Once installed within your Python environment, spatula can be invoked on the command line. E.g.:
(scrape-venv) ~/scrape-proj $ spatula --version
spatula, version 0.9.0
Or with poetry:
~/scrape-proj $ poetry run spatula --version
spatula, version 0.9.0
The CLI provides four useful subcommands for different stages of development:
spatula¶
Usage:
spatula [OPTIONS] COMMAND [ARGS]...
Options:
Name | Type | Description | Default |
---|---|---|---|
--version |
boolean | Show the version and exit. | False |
--help |
boolean | Show this message and exit. | False |
scout¶
Run first step of scrape & output data to a JSON file.
This command is intended to be used to detect at a first approximation whether or not a full scrape might need to be run. If the first layer detects any changes it is safe to say that the full run will as well.
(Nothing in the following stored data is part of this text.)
crystal & symmetry & case & theory & remark & result \\
\hline
Ge$_{2}$Mg$_{3}$ & #127 & - & PET-OMAD-S (machine-learned potential) & - & energy of formation -0.2 eV/atom \\
CaLa$_{2}$Ni$_{2}$ & #65 & (100) face, t$_{film}$ = 6.2 Å & LDA & - & density of states within about 0.2 eV of the Fermi level 1.115 states/eV per atom \\
Ti2NbCN2 & I4mm & (100) surface, 4.6 Å film & r²SCAN & - & surface energy 3.2 J/m2 \\
Mg4Hg6Te5S3Se2 & C2 & - & HSE & - & density 6.054 g/cm³; mean distance to the nearest neighbour 2.622 Å; lattice constant a 6.249 Å; lattice constant b 30.80 Å; lattice constant c 6.249 Å; β of the conventional cell 90.15 ° \\
La3NPSb & P21/m & (110) surface, 11.5 Å film & HSE & - & ionization energy 3.7 eV \\
CaLa$_{2}$O$_{6}$Ru & #14 & Ag-on-Ca substitution (AgCa), site fraction 1/4 & r²SCAN & - & calculated widest gap near the Fermi level 0.216 eV; calculated gap between filled and empty levels 0.000 eV \\
ordered Si$_{0.5}$Ge$_{0.3}$Sn$_{0.2}$ & #44 & neutral Li in an interstitial position ($\mathrm{Li_{i}}$), supercell of 30 atoms & HSE & - & calculated widest gap near the Fermi level 0.587 eV; calculated gap between filled and empty levels 0.000 eV \\
InPt$_{4}$ & #74 & (001) face, t$_{film}$ = 20.8 Å & rev-vdW-DF2 & - & density of states within about 0.2 eV of the Fermi level 0.776 states/eV per atom \\
Cu$_{2}$HgSSe$_{3}$Si & #8 & (010) face, t$_{film}$ = 8.0 Å & HISS & - & electron affinity 4.3 eV \\
anti-CdI2-type dititanium oxide & - & S-on-O substitution (SO), site fraction 1/9 & GFN1-xTB (tight binding) & - & density of states within about 0.4 eV of the Fermi level 2.863 states/eV per atom \\
KLiSO4 & P63 & N substituting for O (2-fold site), 1 in 24 & HSE03 & - & net spin moment of the cell 1 μB; largest spin moment on one atom 0.518 μB \\
SSeZr & #10 & neutral S vacancy (VS), supercell size: 24 atoms, reference: pure elements & rVV10 & - & defect formation energy 3.3 eV \\
Ag$_{3}$Al & #12 & (100) face, t$_{film}$ = 6.0 Å & r2SCAN+SOC & - & calculated band gap 0.0 eV \\
TiSn3S8 & P3m1 & As substituting for S (site 6 of 8), 1 in 24 & r2SCAN+D3(BJ)-ATM & doubtful: the moment doesn't fit the electron count, so bands are partly filled on this k-mesh & net spin moment of the cell 0.750 μB; largest spin moment on one atom 0.236 μB \\
MgScY$_{2}$ & #99 & - & HISS & - & calculated band gap 0.0 eV \\
Co$_{6}$NbTi$_{5}$ & #12 & Cu-on-Co substitution (CuCo) (next to 5 Co, 2 Nb and 6 Ti), site fraction 1/12 & r²SCAN & - & density of states within about 0.4 eV of the Fermi level 0.854 states/eV per atom \\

This will work in the common case where a new subpage is added or removed. Of course in more advanced cases this depends upon the first page being scraped (typically a ListPage derivative) surfacing enough information (perhaps a last_updated date) to know whether any of the other pages have been scraped.
Usage:
spatula scout [OPTIONS] INITIAL_PAGE_NAME
Options:
Name | Type | Description | Default |
---|---|---|---|
-s , --source |
text | Provide (or override) source URL | None |
-o , --output-file |
text | override default output file [default: scout.json]. | scout.json |
-ua , --user-agent |
text | override default user-agent | spatula 0.9.0 |
--rpm |
integer | set requests per minute (default: 60) | 60 |
--timeout |
integer | set HTTP request timeout in seconds (default: 5) | 5 |
--verify / --no-verify |
boolean | control verification of SSL certs | True |
--retries |
integer | configure how many retries to perform on HTTP request error (default: 0) | 0 |
--retry-wait |
integer | configure how many seconds to wait on HTTP request error (default: 10) | 10 |
-H , --header |
text | add a header to all requests. example format: 'Accept: application/json' | None |
-v , --verbosity |
integer | override default verbosity for command (0-3) | -1 |
--fastmode |
boolean | use a cache to avoid making unnecessary requests | False |
--help |
boolean | Show this message and exit. | False |
scrape¶
Run full scrape, and output data to disk.
Usage:
spatula scrape [OPTIONS] INITIAL_PAGE_NAME
Options:
Name | Type | Description | Default |
---|---|---|---|
-o , --output-dir |
text | override default output directory. | None |
--rmdir / --no-rmdir |
boolean | remove output directory before scrape. | False |
-s , --source |
text | Provide (or override) source URL | None |
--dump |
text | Specify dump function | json.dump |
-ua , --user-agent |
text | override default user-agent | spatula 0.9.0 |
--rpm |
integer | set requests per minute (default: 60) | 60 |
--timeout |
integer | set HTTP request timeout in seconds (default: 5) | 5 |
--verify / --no-verify |
boolean | control verification of SSL certs | True |
--retries |
integer | configure how many retries to perform on HTTP request error (default: 0) | 0 |
--retry-wait |
integer | configure how many seconds to wait on HTTP request error (default: 10) | 10 |
-H , --header |
text | add a header to all requests. example format: 'Accept: application/json' | None |
-v , --verbosity |
integer | override default verbosity for command (0-3) | -1 |
--fastmode |
boolean | use a cache to avoid making unnecessary requests | False |
--help |
boolean | Show this message and exit. | False |
shell¶
Start a session to interact with a particular page.
Usage:
spatula shell [OPTIONS] URL
Options:
Name | Type | Description | Default |
---|---|---|---|
-X , --verb |
text | set HTTP verb such as POST | GET |
-ua , --user-agent |
text | override default user-agent | spatula 0.9.0 |
--rpm |
integer | set requests per minute (default: 60) | 60 |
--timeout |
integer | set HTTP request timeout in seconds (default: 5) | 5 |
--verify / --no-verify |
boolean | control verification of SSL certs | True |
--retries |
integer | configure how many retries to perform on HTTP request error (default: 0) | 0 |
--retry-wait |
integer | configure how many seconds to wait on HTTP request error (default: 10) | 10 |
-H , --header |
text | add a header to all requests. example format: 'Accept: application/json' | None |
-v , --verbosity |
integer | override default verbosity for command (0-3) | -1 |
--fastmode |
boolean | use a cache to avoid making unnecessary requests | False |
--help |
boolean | Show this message and exit. | False |
test¶
Scrape a single page and see output immediately.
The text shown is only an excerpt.